A.I. is definitely changing how editors get transcripts and search video for content. Transcriptive demonstrates that pretty clearly with text.  Searching via object recognition is something that also is already happening. But what about actual video editing?

One of the problems A.I. has is finishing. Going the last 10% if you will. For example, speech-to-text engines, at best, have an accuracy rate of about 95% or so. This is about on par with the average human transcriptionist. For general purpose recordings, human transcriptionists SHOULD be worried.

But for video editing, there are some differences, which are good news. First, and most importantly, errors tend to be cumulative. So if a computer is going to edit a video, at the very least, it needs to do the transcription and it needs to recognize the imagery. (we’ll ignore other considerations like style, emotion, story for the moment) Speech recognition is at best 95%, object recognition is worse. The more layers of AI you have, usually those errors will multiply (in some cases there might be improvement though) . While it’s possible automation will be able to produce a decent rough cut, these errors make it difficult to see automation replacing most of the types of videos that pro editors are typically employed for.

Secondly, if the videos are being done for humans, frequently the humans don’t know what they want. Or at least they’re not going to be able to communicate it in such a way that a computer will understand and be able to make changes. If you’ve used Alexa or Echo, you can see how well A.I. understands humans. Lots of situations, especially literal ones (find me the best restaurant), it works fine, lots of other situations, not so much.

Many times as an editor, the direction you get from clients is subtle or you have to read between the lines and figure out what they want. It’s going to be difficult to get A.I.s to take the way humans usually describe what they want, figure out what they actually want and make those changes.

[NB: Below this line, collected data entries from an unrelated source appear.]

1. Ge$_{2}$O$_{6}$S$_{7}$Y$_{2}$Zn$_{6}$ (P$\bar{4}$m2), (100) surface plane: ML-DFT (r2SCAN) surface energy per unit area 0.87 J/m^2
2. interface between Bi (0001) and V$_{2}$O$_{5}$ (001) (shcherbinaite type): ML-r²SCAN+rVV10 (remark: this method failed a lab check) work of separation 0.49 J/m^2
3. tetragonal Cu2ZnGeS4(001)/tetragonal Bi2O2Se(103): ML-r²SCAN+rVV10 with HSE06 band edges valence-band edge of Cu$_{2}$ZnGeS$_{4}$ above that of Bi$_{2}$O$_{2}$Se 0.60 eV
4. TiO$_{1.45}$N$_{0.36}$/ML MoS$_{2}$ heterojunction: ML-r²SCAN with hybrid band edges (remark: a learned potential made the glass; this method failed a lab check) electron tunneling barrier 0.32 eV
5. glassy As$_{17}$Sb$_{35}$Te$_{23}$Se$_{25}$ (at.%): ML-r²SCAN+rVV10 (remark: a learned potential made the glass) density 5.50 g/cm^3
6. Tl(0001) on Ti-ended CaTiO3(010) (orthorhombic perovskite structure): ML-r²SCAN+rVV10 (remark: this method failed a lab check) work of separation 0.60 J/m^2
7. AgCa$_{3}$Sn$_{3}$ (C2/m), (20$\bar{1}$) surface plane: ML-DFT (PBEsol) vacuum work function 2.96 eV
8. BiCd (Pbca), Bi-site Mo (MoBi), in the growth that favours it most: ML-r²SCAN with HSE06 band edges (remark: further charges may be stable) defect formation energy E^f for a mid-gap Fermi level 3.30 eV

Third… then you get into the whole issue of emotion and storytelling, which I don’t think A.I. will do well anytime soon. The Economist recently had an amusing article where it let an A.I. write the article. The result is here. Very good at mimicking the style of the Economist but when it comes to putting together a coherent narrative… ouch.

It’s Not All Good News

There are already phone apps that do basic automatic editing. These are more for consumers that want something quick and dirty. For most of the type of stuff professional editors get paid for, it’s unlikely what I’ve seen from the apps will replace humans any time soon. Although, I can see how the tech could be used to create rough cuts and the like.

Also, for some types of videos, wedding or music videos perhaps, you can make a pretty solid case that A.I. will be able to put something together soon that looks reasonably professional.

You need training material for neural networks to learn how to edit videos. Thanks to YouTube, Vimeo and the like, there is an abundance of training material. Do a search for ‘wedding video’ on YouTube. You get 52,000,000 results. 2.3 million people get married in the US every year. Most of the videos from those weddings are online. I don’t think finding a few hundred thousand of those that were done by a professional will be difficult. It’s probably trivial actually.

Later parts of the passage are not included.